We cooked dinner, and did a little fishing, with no luck, while we waited for nightfall. Once darkness hid our presence, we pitched the tent and bunked down for the night. We decided that we would get up at first light, break camp, and get all of our gear to the river's edge, to make it look like we were there to do a little fishing before getting on the river. About 1:30 am, there was a bright light that woke me up. I looked out the small window in the tent (a small, 2 person pup-tent) and saw a cop car, sweeping through the park and parking lot. His searchlight went right over us, and he kept on going. 5 minutes later, he made another sweep through the parking lot, and left. I got back to sleep about an hour later, after my heart settled down.
We woke up around 5, and pulled the canoe and kayak to the river's edge, as well as repacking our dry-bags with our gear, and started cooking breakfast. Since we didn't catch any fish, we had to suffer through a breakfast of cornedbeef hash and fried eggs with Tobasco, and coffee. We got back on the river at 8, and tried to stay in the sunlight as much as possible, to stay warm. Imagine our surprise when we came across Cool Springs campground, about 30 minutes down river from Dobson Bridge! It is a national forest campground, and by the looks of it, a nice one! We quickly checked our maps and book, and couldn't find mention of this campground in any of them. There is canoe access to Cool Springs, so this is a good stopping point for a two day trip, as long as you don't mind paddling for 7 - 8 hours the first day!
From Cool Springs to Peterson Bridge was absolutely breath taking. We must have seen about 15 deer, primarily does, with a few fawns. The river picks up speed, and what were supposed to be rapids were little more than riffles, due to the low water level. The river twists and turns about every 100 feet, making for some rapid maneuvering, which I found out that a 17 foot canoe being paddled solo is some what challenging! We came across high sand dunes, so I climbed up a little to get a shot of the river. We stopped about another mile down river, for a quick snack, and to try some more fishing. I got skunked again, but Aristotle caught a sock!

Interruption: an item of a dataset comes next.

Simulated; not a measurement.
{"formula": "Fe2HfSn", "space_group": "Fm-3m", "property": "Mössbauer parameters", "of": {"nucleus": "119Sn"}, "method": {"name": "r²SCAN", "program": "dft", "known_error": "In our tests its isomer shifts missed 27 measured ones by 0.12 mm/s on average, and its splittings were typically a quarter off, and too large for tin(II)."}, "notes": ["The parameters are for atoms at rest. Velocities are for the γ ray of 23.87 keV. The splitting has the sign of eQVzz, for the excited level's tabulated quadrupole moment Q of −132 mb (Stone, IAEA, INDC(NDS)-0833, 2021).", "The hyperfine field rests on the calculated magnetic order, leaves out its orbital and dipolar parts, and isn't given as a value. At Sb in Pd₂MnSb it was 15% too large (Phys. Rev. C 13, OSTI 7362589).", "The isomer shift is against CaSnO₃ or SnO₂, from the density at the nucleus by a straight line that is fitted to the measured shifts of 27 sites. How well it ranks similar crystals hasn't been tested.", "Spin–orbit coupling is left out, which can move the gradients at and beside Hf and Sn. In our tests it moved some heavy elements' by next to nothing, and Bi's in Bi₂Se₃ by over half.", "The gradients are those of the magnetic state, whose order, uneven filling of the orbitals or slight distortion can give a site a gradient or an asymmetry that the structure's symmetry forbids.", "The remaining notes are on the crystal's structure and ground state.", "r²SCAN puts the magnetic metals Cr, Fe and Co too low in energy beside many of their compounds, so one that has been made can seem unstable, most of all where that element is among its competing phases. r²SCAN puts grey tin, the reference for Sn, about 0.1 eV per atom too far below white tin, the metal (against the real difference in Mehl et al., arXiv:2010.07168). So a metal's formation energy can be about 0.1 eV too high for each Sn atom, as our fit to measured intermetallics also finds, with a wide scatter. That changes its energy above the hull only where elemental Sn is a competing phase.", "r²SCAN can give a metal moments that are too large, or that the real one lacks, and can choose the wrong order."], "caution": "The crystal's structure or ground state is in some doubt; see the notes after the results.", "structure": {"cell": {"a": 6.3}, "sites": [["Fe", "8c", 0.25, 0.25, 0.25], ["Hf", "4a", 0, 0, 0], ["Sn", "4b", 0.5, 0.5, 0.5]], "relaxed_in": "r²SCAN", "starting_structure": "a calculated one from the Open Quantum Materials Database"}, "values": {"sites": {"Sn": {"isomer_shift_mm_per_s": 1.21, "quadrupole_splitting_mm_per_s": -0.04, "Vzz_1e21_V_per_m2": 0.44, "asymmetry": 0, "Vzz_axis": "along ⟨100⟩", "contact_hyperfine_field_T": null}}}, "ground_state": {"method": "r²SCAN", "program": "dft", "energy_above_hull_meV_per_atom": 111, "magnetic_order": "antiferromagnetic"}, "notes_on_the_results": {"notes": ["At Sn the calculation gives a contact hyperfine field of zero.", "By Löwdin's projections, Sn's valence shell holds 1.27 s and 3.23 p electrons, of which the p orbital along the axis of Vzz holds 1.07 electrons, and the two across it 1.08 each on average. These counts move charge from anions to cations, so they compare only between sites with like neighbours, and to about 0.03 electron. In our tests an imbalance of under 0.2 electron followed the gradient poorly. In a few test crystals an s electron was worth about +3.6 mm/s of shift, and a p electron −0.4.", "The structure's symmetry would allow no gradient at Sn, but the magnetic order, or a distortion too slight to be shown, breaks that symmetry.", "The remaining notes are on the crystal's structure and ground state.", "In its magnetic order, a distortion strains the crystal by up to 1.2%, which is averaged out in the structure that is given."]}, "run_times": {"this_property": ["r²SCAN single point with electric field gradients, 2 runs (8 atoms, spin-polarised): 28 s (1,372 k-points) and 46 s (3,042 k-points) on 16 vCPUs (AMD EPYC).", "r²SCAN single point (8 atoms, 720 k-points, spin-polarised): 52 s on 4 vCPUs (AMD EPYC).", "Together these used 23 vCPU-minutes."]}}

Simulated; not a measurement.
{"formula": "FeSn2(BO3)2", "space_group": "C2/m", "property": "orbital make-up of the electronic states", "method": {"name": "r²SCAN+U+rVV10 (U = 2.5 eV on Fe), with Löwdin's projections of the states", "program": "our DFT code", "known_error": "In our tests on eleven compounds of Cr to Ni, VASP's U, which acts on other orbitals than our DFT code's, gave the d states 1 to 9 points more of the valence edge, in one made the lowest empty state another band's, and moved the d states' centre up by up to 0.4 eV and the anion's p down by up to 0.6 in the five where those were compared, while another choice of orbitals often changes a share by 10 to 60% of itself."}, "notes": ["Our DFT code projects the states on free atoms' orbitals, made orthogonal by Löwdin's method, and our own script averages over energy, so counts and shares are approximate.", "A shell's centre is the mean energy of the middle 80% of its filled states, over all its element's atoms, and its marks are the means around their 10% and 90% points. Its count includes its share of the bonds, so a formally empty shell has one too.", "What a shell has below the lowest energy that is counted, as in the 2s bands of N, O and F, is left out, so its count can be short.", "Energies are from the valence-band top, and states are counted down to −12 eV, or −17 for Sn 5s. A shell may have gaps between its marks, so its centre is a mean and needn't be a level. Weight in a distant band can pull a mark far out, and the centre too.", "The U lowers the filled states of the shell that it acts on and raises the empty ones, so these figures depend on its size.", "The shares of the highest filled and the lowest empty state are means over any states that are degenerate with them. Those within 0.3 eV can differ, since a flatter band nearby can outweigh that state.", "The rest of the states lies in shells that aren't named, such as most elements' outer s, or in no orbital, as between the atoms. Most metals' empty p shells aren't projected on, so their neighbours' counts and shares take in part of that weight.", "These states are calculated without spin–orbit coupling, which would split Sn 5p.", "The remaining notes are on the crystal's structure and ground state.", "In our tests on oxides, the gap in r²SCAN with a U missed measured ones by 0.5 eV on average, and was about as often too wide as too narrow.", "r²SCAN+U+rVV10 can choose the wrong magnetic order, or give one to a crystal that really has none."], "caution": "The crystal's structure or ground state is in some doubt; see the notes after the results.", "values": {"filled_shells": {"Fe 3d": {"electrons_per_atom": 6.2, "centre_eV": -3.17, "lower_mark_eV": -6.1, "upper_mark_eV": -0.2}, "Sn 5s": {"electrons_per_atom": 1.6, "centre_eV": -4.94, "lower_mark_eV": -8.7, "upper_mark_eV": -1.2}, "Sn 5p": {"electrons_per_atom": 1.2, "centre_eV": -3.95, "lower_mark_eV": -7.3, "upper_mark_eV": -1.4}, "B 2p": {"electrons_per_atom": 1.0, "centre_eV": -6.35, "lower_mark_eV": -8.0, "upper_mark_eV": -4.0}, "O 2p": {"electrons_per_atom": 5.0, "centre_eV": -4.69, "lower_mark_eV": -7.8, "upper_mark_eV": -2.0}}, "shares_within_0.3_eV_of_the_valence_band_top_percent": {"Fe 3d": 92, "O 2p": 5, "Sn 5p": 1, "Sn 5s": 1, "the rest": 2}, "shares_within_0.3_eV_of_the_conduction_band_bottom_percent": {"Sn 5p": 77, "O 2p": 10, "B 2p": 2, "Sn 5s": 1, "the rest": 9}, "shares_of_the_highest_filled_state_percent": {"Fe 3d": 89, "O 2p": 5, "Sn 5s": 2, "Sn 5p": 2, "the rest": 2}, "shares_of_the_lowest_empty_state_percent": {"Sn 5p": 79, "O 2p": 9, "B 2p": 2, "Fe 3d": 1, "the rest": 9}}, "structure": {"cell": {"a": 8.021, "b": 5.64, "c": 6.283, "beta": 96.93}, "sites": [["Fe", "2a", 0, 0, 0], ["Sn", "4i", 0.2901, 0, 0.6714], ["B", "4i", 0.3982, 0, 0.1517], ["O", "4i", 0.2568, 0, 0.0064], ["O", "8j", -0.0192, 0.2938, 0.2241]], "relaxed_in": "r²SCAN+U+rVV10 (U = 2.5 eV on Fe)", "starting_structure": "a calculated one from the Open Quantum Materials Database"}, "ground_state": {"method": "r²SCAN+U+rVV10", "program": "our DFT code", "energy_above_hull_meV_per_atom": 152, "magnetic_order": "antiferromagnetic"}, "notes_on_the_results": {"notes": ["The remaining notes are on the crystal's structure and ground state.", "The crystal's relaxation moved far from the starting structure.", "The electrons with a U may settle in several states, and this is the lowest that a search found in this cell."]}, "run_times": {"this_property": ["Our DFT code, r²SCAN+U+rVV10 single point with density of states (22 atoms, 96 k-points, 768-point k-mesh for the density of states, spin-polarised): 3.1 min on 16 vCPUs (AMD EPYC)."]}}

The sock put up a good fight, but Aristotle prevailed. Last I heard, he's planning on having it mounted.
We reached Stronach Dam around 12:30, and went across the portage. The steps down the back side of the dam are steep, and end in the water. This dam is supposed to be removed next spring, which should make for some fun paddling, as the river will drop 12 feet in less than 1 mile. Once we portaged the dam, we finally saw another person (other than the cop) since we left Monday morning. 15 minutes later, we were at Low Bridge, and praying that our vehicles were already there. No such luck. Fortunately, we got to talking to some other people, who let us borrow their cell phone (note: Nextel has no coverage is this area. Be sure to check with your provider!) to call Bosman's, who brought our vans within 30 minutes.
It was a great trip to get our feet wet, and we learned a lot! I highly recommend this river to anyone looking for a short trip!
Old Town Penobscot 17, and not being a Yakker, I don't know what kind Aristotle had.
You need to get a daily watercraft permit, available from the USDA Forest Service in Baldwin, or you can call them to arrange for them ahead of time (231) 745-4631.
US 131 north to US 10 west to M37 north.